(WHAT YOU WILL DO):
According to the interview excerpt with Eva Hopkins, what was the earlier name of the Mercury Mill?

(EXTRACTED TEXT):

Two generations of Hopkins children work in the cotton mill

Hopkins' mother and sister also worked in the mill as children to earn wages, though supervisors were more likely to punish child workers in her mother's time.

Citing this Excerpt

Oral History Interview with Eva Hopkins, March 5, 1980. Interview H-0167. Southern Oral History Program Collection (#4007) in the Southern Oral History Program Collection, Southern Historical Collection, Wilson Library, University of North Carolina at Chapel Hill.

Full Text of the Excerpt

They came to the cotton mill in Asheville when my mother was about seven years old, and they went to work in the mill. It was bad back then because the children worked twelve hours a day.
LU ANN JONES:
She was seven?
EVA HOPKINS:
She was seven years old. They worked twelve hours a day, then they would go home for lunch. Then they would go back to work they would go back to work and work until six at night. Then when the children come home, they'd go out and play. They'd make play houses and things and play because they was just children. Then my dad got sick, it was during the Depression. That's the reason I went to work. I could have gone on to school. Mother tried to get me to go on to school, and I wouldn't do it. I wanted to quit and make money. I wanted to go to work. So I worked until I met my husband, we married. He worked at another mill. I worked at the Mercury Mill, used to be the old Mecklenburg, but it was Mercury when I went to work in it.

(DATA BELOW):
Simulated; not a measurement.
{"material": "amorphous SiO₂/largely crystalline HfO₂ with an oxide layer of 75% Po and 25% Ta", "family": "dipole layers between amorphous silica and largely crystalline hafnia", "design": {"dopant": "Po", "codopant": "Ta", "share": 25}, "added_cations_1e14_per_cm2": {"Po": 5.44, "Ta": 1.81}, "method": "Learned potentials made this structure. NEP89 quenched the two films, and PET-MAD relaxed them, and then, with every mass set to 25 u, melted the middle of the stack at 5000 K, held it at 3200 K for 4.5 ps, cooled it to 1400 K in 9 ps and then to 100 K, and relaxed it. r²SCAN at 500 eV (PAW, Γ point, dipole correction) then relaxed it for up to 12 steps, towards 0.12 eV/Å. Atoms tagged 0 stayed where the potentials put them, and those tagged 2 moved as one body. The undoped stacks' and crystalline oxides' values were calculated beforehand in the DFT code, with the same PAW files. A threshold shift is the vacuum step of a blank, which is the same stack with a layer of HfO₂, less this stack's.", "check_against_measurements": "This method missed its check: for six elements, differences between mean shifts were 0.32 V off, where 0.25 was allowed and predicting no change gives 0.44. That supports a large change's direction, and not its size. The other quantities are unchecked. No measured shift was compared for Po.", "limits": "There is no silicon channel, gate metal or fixed charge, and the layer was put at the interface by hand. The potentials have no explicit long-range electrostatics. PET-MAD's energies favour large dipoles more than r²SCAN's do, so it probably exaggerates differences between layers. The slab's free faces can set its gap. The melt's height is fixed by an assumed volume for each oxide, which the added thickness mostly repeats.", "note": "This is one small glass. Its step scatters from glass to glass by 0.6 to 1.2 V, depending on the layer, so only the mean of many is a prediction. A state's shares are as the DFT code divides it among the atoms, and another division would give other shares.", "zero_of_the_shifts": "The blank only adds HfO₂ to HfO₂, which should shift nothing, yet its vacuum step lies 0.26 ± 0.05 V from that of the stack with no layer, for an unknown cause. So the zero of these shifts is unsure by about that much, and those from the blank were mostly more negative than the measured ones.", "threshold_shift_of_all_cells_V": {"mean": -0.857, "standard_error": 0.063, "cells": 126, "mean_from_the_stack_with_no_layer": -0.587}, "r2SCAN": {"vacuum_step_hafnia_less_silica_eV": -0.611, "slab_gap_eV": 2.811, "highest_filled_state_shares": {"O": 0.84, "Si": 0.0, "Hf": 0.03, "Po": 0.12, "Ta": 0.0}, "lowest_empty_state_shares": {"O": 0.47, "Si": 0.02, "Hf": 0.02, "Po": 0.47, "Ta": 0.02}, "threshold_shift_V": -0.728, "largest_force_left_eV_per_angstrom": 0.185, "dopants": {"Po": {"effective_coordination_number": 4.29, "oxygen_bond_angstrom": 2.126, "share_of_its_oxygens_on_Si": 0.35, "share_of_its_oxygens_on_Hf": 0.57}, "Ta": {"effective_coordination_number": 5.67, "oxygen_bond_angstrom": 1.972, "share_of_its_oxygens_on_Si": 0.25, "share_of_its_oxygens_on_Hf": 0.67}}, "Si_O_Si_bridges": 42, "oxygens_on_one_Si": 12, "O_O_bonds": 0}, "structure_from_the_learned_potentials": {"cell_angstrom": [10.5, 10.5, 30.0], "elements": "O Si O O O O Si O O O Si O O O Si O O Si O Si O Si O O O Si O Si Si O Si Si O O O O Si O O O O O Si O O O O O Si Si Si Si O O O O O O O O Si O O Si Si Si O O Si O Si O Hf O O O Hf Hf Hf O O O Hf Hf O O O Hf Hf O O Hf O O O O Hf O O Hf Hf Hf O O O O O O Hf O Hf O O O O O Hf O Hf Hf O Hf O Hf O O O O O O Hf O Hf O O O O O Hf Hf O O O O O Po O Po Po O Po Ta O O O O O O O O O Po Ta O O O Po O O", "tags": "1010111101100101101110101000101111011100001000010010101001000001011011002222222111221221121211111221122211222111212121212121212122112212121112111111111111111111111111111", "positions_angstrom": [[1.709, 9.346, 17.232], [9.276, 6.598, 9.016], [1.306, 10.286, 10.494], [2.996, 5.014, 5.299], [8.995, 3.211, 13.221], [6.848, 10.092, 11.094], [0.369, 5.617, 12.74], [0.196, 0.324, 12.803], [1.563, 6.036, 7.03], [8.595, 6.182, 10.393], [0.212, 0.764, 11.261], [9.256, 2.443, 7.583], [2.486, 1.594, 9.023], [10.441, 1.823, 15.015], [8.118, 1.306, 7.472], [9.263, 0.577, 10.564], [3.796, 5.73, 12.178], [5.619, 5.34, 8.57], [3.471, 0.98, 11.329], [2.756, 0.371, 10.026], [4.72, 3.202, 11.874], [3.418, 9.474, 7.553], [4.937, 8.19, 11.097], [8.483, 7.932, 8.497], [8.03, 2.542, 15.976], [4.455, 5.193, 6.002], [5.246, 6.572, 5.639], [1.819, 4.564, 6.366], [6.207, 8.787, 11.891], [4.248, 5.209, 7.66], [3.859, 1.984, 12.55], [1.177, 3.668, 10.403], [1.424, 6.853, 12.867], [0.526, 4.866, 11.293], [0.328, 7.123, 8.962], [7.259, 7.582, 12.134], [10.086, 0.41, 14.307], [2.769, 4.04, 10.365], [0.644, 3.569, 8.87], [4.739, 2.2, 7.716], [10.146, 8.079, 6.588], [4.772, 8.794, 6.977], [8.067, 6.201, 11.92], [6.522, 4.073, 8.051], [7.016, 1.912, 6.438], [3.622, 9.763, 9.156], [6.17, 6.789, 8.098], [7.347, 2.223, 11.356], [5.922, 2.996, 6.96], [5.887, 7.631, 6.724], [7.663, 0.894, 10.47], [8.675, 8.676, 7.072], [5.667, 9.187, 13.415], [8.685, 10.321, 7.121], [0.78, 2.276, 11.124], [0.257, 4.085, 6.263], [2.465, 3.141, 6.887], [9.376, 6.247, 12.857], [2.119, 8.528, 7.406], [7.323, 1.287, 8.887], [10.026, 3.853, 7.716], [3.101, 0.407, 6.82], [5.366, 3.873, 5.7], [4.188, 9.788, 13.821], [0.922, 7.451, 7.469], [7.529, 3.265, 12.597], [7.208, 4.828, 12.2], [9.201, 5.213, 8.117], [4.125, 4.518, 11.133], [5.211, 5.152, 10.103], [3.167, 1.871, 7.568], [7.318, 8.254, 6.234], [9.801, 2.484, 23.172], [8.446, 9.488, 24.632], [3.196, 5.984, 24.642], [8.446, 5.984, 24.634], [9.814, 5.983, 23.165], [7.144, 4.232, 24.271], [9.814, 9.486, 23.163], [1.874, 3.778, 18.748], [1.16, 7.663, 19.169], [6.721, 7.845, 18.841], [1.899, 7.734, 24.272], [7.151, 7.735, 24.263], [4.251, 5.93, 21.063], [8.388, 0.748, 22.682], [5.996, 2.486, 24.7], [0.406, 2.385, 19.423], [8.328, 7.688, 20.425], [3.138, 4.227, 22.691], [4.698, 4.322, 15.219], [1.891, 0.736, 24.279], [4.201, 7.745, 19.262], [2.175, 6.233, 16.714], [7.014, 6.014, 20.625], [1.79, 5.735, 20.551], [5.567, 9.528, 19.372], [0.744, 2.484, 24.701], [5.667, 4.232, 22.887], [6.457, 4.214, 16.161], [2.983, 4.174, 20.534], [4.562, 5.985, 23.169], [0.418, 4.232, 22.889], [6.006, 5.99, 24.692], [0.232, 4.059, 16.563], [9.72, 3.922, 19.047], [3.15, 7.737, 22.688], [5.666, 0.738, 22.887], [4.549, 2.486, 23.178], [9.443, 2.433, 21.052], [2.941, 0.731, 20.609], [4.187, 0.941, 18.977], [6.007, 9.483, 24.693], [6.284, 5.646, 17.459], [5.676, 7.736, 22.875], [1.827, 9.51, 20.691], [7.144, 0.737, 24.27], [6.926, 3.33, 20.065], [4.561, 9.486, 23.171], [3.342, 0.156, 17.147], [3.187, 2.487, 24.66], [2.663, 7.548, 20.572], [8.388, 4.226, 22.683], [8.512, 4.458, 20.537], [0.754, 5.988, 24.696], [8.758, 6.196, 18.658], [3.195, 9.488, 24.643], [1.754, 2.432, 20.922], [0.418, 0.739, 22.888], [3.136, 0.748, 22.692], [5.48, 6.133, 19.342], [6.686, 0.86, 19.406], [1.893, 4.232, 24.278], [8.438, 2.486, 24.651], [4.527, 4.26, 19.121], [0.428, 7.735, 22.879], [7.14, 9.346, 20.781], [8.401, 7.737, 22.678], [8.348, 0.538, 20.564], [0.494, 9.542, 19.102], [9.664, 9.424, 20.969], [0.754, 9.482, 24.694], [4.38, 2.434, 20.991], [9.56, 6.109, 21.109], [3.04, 9.025, 12.933], [2.973, 7.53, 11.542], [4.536, 0.896, 13.564], [6.896, 1.129, 15.077], [0.727, 5.557, 18.113], [6.517, 2.751, 13.836], [8.177, 7.427, 17.222], [9.654, 3.652, 15.083], [2.708, 2.74, 13.413], [0.537, 4.648, 14.031], [3.586, 9.678, 15.293], [10.447, 9.608, 15.162], [9.09, 8.714, 18.573], [4.382, 9.714, 21.027], [5.856, 2.707, 17.368], [3.233, 1.902, 16.216], [10.235, 7.135, 16.548], [1.38, 8.029, 15.671], [5.518, 2.493, 19.216], [9.684, 0.764, 19.068], [8.231, 4.932, 15.425], [5.111, 9.803, 17.421], [2.794, 3.645, 15.31], [8.423, 0.333, 14.049], [1.729, 0.767, 18.802]]}, "structure_after_r2SCAN": {"cell_angstrom": [10.5, 10.5, 30.0], "elements": "O Si O O O O Si O O O Si O O O Si O O Si O Si O Si O O O Si O Si Si O Si Si O O O O Si O O O O O Si O O O O O Si Si Si Si O O O O O O O O Si O O Si Si Si O O Si O Si O Hf O O O Hf Hf Hf O O O Hf Hf O O O Hf Hf O O Hf O O O O Hf O O Hf Hf Hf O O O O O O Hf O Hf O O O O O Hf O Hf Hf O Hf O Hf O O O O O O Hf O Hf O O O O O Hf Hf O O O O O Po O Po Po O Po Ta O O O O O O O O O Po Ta O O O Po O O", "tags": "1010111101100101101110101000101111011100001000010010101001000001011011002222222111221221121211111221122211222111212121212121212122112212121112111111111111111111111111111", "positions_angstrom": [[2.222, 9.352, 16.991], [9.276, 6.598, 9.016], [1.366, 10.279, 10.524], [2.996, 5.014, 5.299], [9.234, 3.091, 13.147], [7.018, 10.006, 10.98], [0.553, 5.658, 12.666], [0.085, 0.281, 12.73], [1.563, 6.036, 7.03], [8.638, 6.12, 10.374], [0.246, 0.775, 11.23], [9.256, 2.443, 7.583], [2.486, 1.594, 9.023], [10.725, 1.727, 14.937], [8.118, 1.306, 7.472], [9.36, 0.624, 10.41], [3.833, 5.721, 12.149], [5.619, 5.34, 8.57], [3.565, 1.004, 11.277], [2.786, 0.386, 10.028], [4.87, 3.206, 11.819], [3.418, 9.474, 7.553], [5.113, 8.105, 10.99], [8.483, 7.932, 8.497], [8.399, 2.592, 15.98], [4.455, 5.193, 6.002], [5.246, 6.572, 5.639], [1.819, 4.564, 6.366], [6.389, 8.711, 11.78], [4.248, 5.209, 7.66], [4.006, 1.992, 12.494], [1.252, 3.658, 10.377], [1.556, 6.948, 12.747], [0.665, 4.922, 11.209], [0.328, 7.123, 8.962], [7.411, 7.514, 12.122], [10.268, 0.303, 14.325], [2.86, 3.986, 10.328], [0.644, 3.569, 8.87], [4.739, 2.2, 7.716], [10.146, 8.079, 6.588], [4.772, 8.794, 6.977], [8.212, 6.137, 11.924], [6.522, 4.073, 8.051], [7.016, 1.912, 6.438], [3.622, 9.763, 9.156], [6.17, 6.789, 8.098], [7.44, 2.131, 11.424], [5.922, 2.996, 6.96], [5.887, 7.631, 6.724], [7.75, 0.876, 10.441], [8.675, 8.676, 7.072], [5.896, 9.153, 13.28], [8.685, 10.321, 7.121], [0.854, 2.28, 11.125], [0.257, 4.085, 6.263], [2.465, 3.141, 6.887], [9.555, 6.256, 12.796], [2.119, 8.528, 7.406], [7.323, 1.287, 8.887], [10.026, 3.853, 7.716], [3.101, 0.407, 6.82], [5.366, 3.873, 5.7], [4.461, 9.788, 13.657], [0.922, 7.451, 7.469], [7.724, 3.192, 12.641], [7.395, 4.76, 12.231], [9.201, 5.213, 8.117], [4.191, 4.498, 11.122], [5.245, 5.192, 10.103], [3.167, 1.871, 7.568], [7.318, 8.254, 6.234], [10.388, 2.576, 22.819], [9.033, 9.58, 24.28], [3.782, 6.076, 24.289], [9.032, 6.075, 24.281], [10.4, 6.075, 22.812], [7.731, 4.323, 23.918], [10.4, 9.577, 22.81], [2.472, 3.849, 18.39], [1.624, 7.723, 18.882], [7.254, 7.949, 18.471], [2.486, 7.825, 23.919], [7.737, 7.826, 23.91], [4.783, 6.06, 20.688], [8.974, 0.84, 22.329], [6.583, 2.578, 24.347], [0.985, 2.495, 19.067], [8.89, 7.784, 20.057], [3.724, 4.318, 22.338], [4.953, 4.496, 15.074], [2.478, 0.828, 23.926], [4.712, 7.895, 18.857], [2.701, 6.257, 16.433], [7.557, 6.128, 20.274], [2.348, 5.808, 20.122], [6.163, 9.646, 19.017], [1.33, 2.576, 24.349], [6.253, 4.324, 22.534], [6.803, 4.278, 15.844], [3.551, 4.254, 20.183], [5.148, 6.076, 22.817], [1.004, 4.323, 22.536], [6.592, 6.081, 24.339], [0.686, 3.968, 16.378], [10.336, 4.077, 18.81], [3.737, 7.828, 22.335], [6.252, 0.83, 22.534], [5.136, 2.577, 22.826], [10.008, 2.51, 20.703], [3.49, 0.782, 20.294], [4.746, 0.95, 18.685], [6.594, 9.574, 24.34], [6.757, 5.727, 17.139], [6.263, 7.828, 22.523], [2.388, 9.585, 20.335], [7.731, 0.829, 23.918], [7.514, 3.47, 19.568], [5.148, 9.578, 22.818], [3.812, 0.24, 16.9], [3.774, 2.579, 24.307], [3.229, 7.646, 20.228], [8.975, 4.317, 22.33], [9.047, 4.567, 20.226], [1.341, 6.08, 24.343], [9.318, 6.3, 18.336], [3.782, 9.579, 24.291], [2.333, 2.51, 20.575], [1.004, 0.83, 22.535], [3.723, 0.84, 22.34], [6.028, 6.27, 18.975], [7.256, 0.991, 19.084], [2.479, 4.323, 23.925], [9.024, 2.578, 24.298], [5.093, 4.347, 18.802], [1.015, 7.827, 22.526], [7.706, 9.457, 20.4], [8.988, 7.828, 22.325], [8.938, 0.652, 20.22], [1.019, 9.632, 18.753], [10.222, 9.523, 20.598], [1.34, 9.573, 24.342], [4.973, 2.516, 20.636], [10.127, 6.212, 20.745], [3.271, 9.007, 12.816], [3.141, 7.527, 11.442], [4.753, 0.885, 13.418], [7.114, 1.162, 15.342], [1.25, 5.675, 17.932], [6.764, 2.806, 13.939], [8.762, 7.476, 16.853], [9.995, 3.575, 14.991], [2.903, 2.765, 13.378], [0.811, 4.652, 13.897], [3.945, 9.621, 15.152], [10.901, 9.507, 15.016], [9.626, 8.837, 18.16], [4.965, 9.785, 20.681], [6.161, 2.701, 16.993], [3.634, 1.944, 16.003], [10.75, 7.072, 16.208], [1.905, 8.03, 15.43], [6.041, 2.584, 18.914], [10.252, 0.879, 18.71], [8.632, 4.947, 15.225], [5.825, 10.12, 16.981], [3.095, 3.754, 15.24], [8.626, 0.102, 14.495], [2.289, 0.848, 18.46]]}, "run_times": ["melt and quench of 2 cells with the learned potential PET-MAD, 64 runs (169 atoms): 2,143 to 4,948 s each on 4 vCPUs (AMD EPYC, Intel Xeon).", "r²SCAN relaxation, 128 runs (169 atoms): 543 to 2,041 s each on 16 vCPUs (AMD EPYC, Intel Xeon).", "HSE06 single point, 4 runs (169 atoms): 779 to 1,603 s each on 16 vCPUs (AMD EPYC)."]}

(ANSWER):
The old Mecklenburg.